Post by Paul Arden » Sun Sep 12, 2021 3:14 pm

Last things first Gary! That’s a great question. Yes have tried but had no success… yet. I am sure I’m missing something but not sure it’s with Snakehead. Adults with babies very obviously sleep the night and get up quite late – I’ve followed them “home” and been there when they’ve woke up in the morning. So it’s also very possible that adults without babies do the same. There are definitely behavioural differences between the species and even between locations. Jungle Perch I have caught at night. Gourami not, and that’s what I think I’m missing.
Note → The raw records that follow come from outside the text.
Ge 9.217 -16.306 9.218
Ge 6.38 -13.458 9.218
Ge 12.056 -13.472 9.188
Ge 3.547 -10.629 9.22
Ge 9.185 -10.576 9.168
Ge 14.903 -10.617 9.213
Ge 6.407 -7.805 9.177
Ge 12.061 -7.78 9.219
Ge 9.229 -4.946 9.217
Ge 10.587 -11.977 10.571
Ge 7.793 -9.194 10.629
Ge 13.488 -9.201 10.612
Ge 4.998 -6.401 10.584
Ge 10.642 -6.366 10.628
Ge 7.808 -3.517 10.611
Ge 14.915 -13.453 12.043
Ge 9.185 -13.45 12.046
Co 11.908 -13.426 11.982
Ge 12.06 -16.324 12.052
Ge 6.382 -10.619 12.056
Ge 12.063 -10.595 12.063
Ge 9.22 -7.779 12.054
Ge 13.517 -12.009 13.496
Ge 10.622 -9.206 13.472
Ge 7.791 -6.374 13.465
Ge 14.902 -16.301 14.901
Ge 12.065 -13.458 14.913
Ge 9.222 -10.625 14.9

A periodic cell (CoGe54, atomic moments summing to 1.1 μB), relaxed in r2SCAN:
55
Lattice="8.5147 -8.5147 0 8.5147 0 8.5147 0 -8.5147 8.5147" pbc="T T T"
Ge 7.823 -6.407 2.127
Ge 4.979 -3.56 2.12
Ge 2.138 -0.717 2.119
Ge 9.232 -10.65 3.544
Ge 6.42 -7.806 3.586
Ge 3.561 -4.978 3.55
Ge 2.136 -3.555 4.945
Ge 4.979 -0.716 4.946
Ge 7.827 -9.245 4.977
Ge 4.978 -6.389 4.971
Ge 10.667 -6.405 4.97
Ge 7.809 -3.559 4.97
Ge 9.23 -13.481 6.375
Ge 6.402 -10.658 6.402
Ge 12.071 -10.648 6.357
Ge 3.561 -7.823 6.379
Ge 9.253 -7.826 6.401
Ge 6.414 -4.992 6.403
Ge 4.984 -3.56 7.733
Ge 7.818 -12.078 7.806
Ge 4.979 -9.234 7.799
Ge 10.666 -9.247 7.813
Ge 2.119 -6.409 7.765
Ge 7.83 -6.409 7.812
Ge 13.496 -6.402 7.807
Ge 10.654 -3.559 7.796
Ge 7.83 -0.698 7.767
Ge 9.235 -16.327 9.221
Ge 12.046 -13.558 9.207
Ge 6.402 -13.498 9.234
Ge 3.557 -10.652 9.225
Ge 9.226 -10.657 9.236
Ge 14.973 -10.621 9.208
Ge 6.402 -7.824 9.229
Ge 12.077 -7.806 9.237
Ge 9.243 -4.976 9.229
Co 12.775 -11.373 9.931
Ge 7.814 -9.237 10.637
Ge 4.982 -6.41 10.628
Ge 10.656 -6.391 10.636
Ge 7.825 -3.556 10.628
Ge 10.595 -12.108 10.655
Ge 13.529 -9.179 10.655
Ge 12.075 -16.328 12.057
Ge 9.224 -13.515 12.094
Ge 14.903 -13.482 12.053
Ge 6.399 -10.656 12.064
Ge 12.07 -10.652 12.13
Ge 9.227 -7.804 12.054
Ge 13.496 -12.078 13.503
Ge 10.642 -9.221 13.462
Ge 7.806 -6.385 13.464
Ge 14.904 -16.321 14.89
Ge 12.078 -13.5 14.917
Ge 9.243 -10.655 14.892

A periodic cell (CoGe54, atomic moments summing to 1 μB), relaxed in r2SCAN:
55
Lattice="8.5147 -8.5147 0 8.5147 0 8.5147 0 -8.5147 8.5147" pbc="T T T"
Ge 7.824 -6.372 2.097
Ge 4.999 -3.546 2.113
Ge 2.118 -0.648 2.125
Ge 6.408 -7.803 3.514
Ge 3.576 -4.965 3.532
Ge 9.276 -10.662 3.592
Ge 7.821 -9.217 4.93
Ge 4.997 -6.388 4.938
Ge 10.668 -6.401 4.932
Ge 7.829 -3.55 4.917
Ge 2.168 -3.56 4.97
Ge 5.004 -0.723 4.951
Ge 9.249 -13.48 6.375
Ge 6.41 -10.639 6.365
Ge 12.087 -10.642 6.377
Ge 3.564 -7.803 6.356
Ge 9.247 -7.804 6.365
Ge 6.412 -4.954 6.356
Ge 10.674 -3.564 7.662
Ge 7.828 -12.058 7.776
Ge 4.977 -9.22 7.769
Ge 10.662 -9.223 7.778
Ge 2.155 -6.382 7.771
Ge 7.828 -6.37 7.767
Ge 13.52 -6.402 7.801
Ge 4.988 -3.549 7.77
Ge 7.85 -0.733 7.786
Ge 9.24 -16.291 9.194
Ge 6.412 -13.469 9.209
Ge 12.092 -13.485 9.202
Ge 3.595 -10.676 9.194
Ge 9.25 -10.646 9.206
Ge 14.9 -10.638 9.197
Ge 6.412 -7.802 9.192
Ge 12.076 -7.809 9.212
Ge 9.287 -4.995 9.195
Co 9.86 -2.736 9.776
Ge 10.672 -12.068 10.611
Ge 7.829 -9.223 10.608
Ge 13.494 -9.223 10.612
Ge 5.001 -6.391 10.609
Ge 10.672 -6.395 10.632
Ge 7.78 -3.517 10.634
Ge 9.257 -13.486 12.039
Ge 12.09 -10.651 12.04
Ge 6.416 -10.643 12.038
Ge 9.249 -7.81 12.039
Ge 12.116 -16.327 12.052
Ge 14.934 -13.501 12.054
Ge 10.671 -9.224 13.436
Ge 13.519 -12.061 13.45
Ge 7.841 -6.397 13.464
Ge 9.248 -10.644 14.837
Ge 14.939 -16.331 14.894
Ge 12.128 -13.522 14.863

A periodic cell (CoGe54, atomic moments summing to 2.2 μB), relaxed in r2SCAN:
55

Waiting too long is a problem – I just think that that’s a lot longer than I originally thought. In the case of positively buoyant flies and trout (for example, which is where I have far more experience) it’s not that they try to expel the fly through their gills, but that they try swallow the fly! I definitely do not want to wait too long. I can’t recall ever having a Snakehead hooked in the gills, deep yes, and thats even with setting the hook. How many seconds before Snook expel the fly do you think? I find a huge difference between buoyant flies, unweighted flies and weighted flies. The heavier the quicker the spit! Buoyant flies on the other hand are often swallowed in my experience. Boobies, floating dry, suspender buzzers…

Certainly it could be the wire and very strong mouth closure (and teeth!) that they have. My current thinking is that they expel air late, after they have turned away and relaxed, and before this they still have a mouth full of air! I don’t know how long is too long or what happens when it is “too long”. This is an experiment I need to try when back on the lake.

It’s very hard not to set the hook, especially when stripping, but this is what I’m training myself to do to see where it leads.

Thanks,
Paul
It's an exploration; bring a flyrod.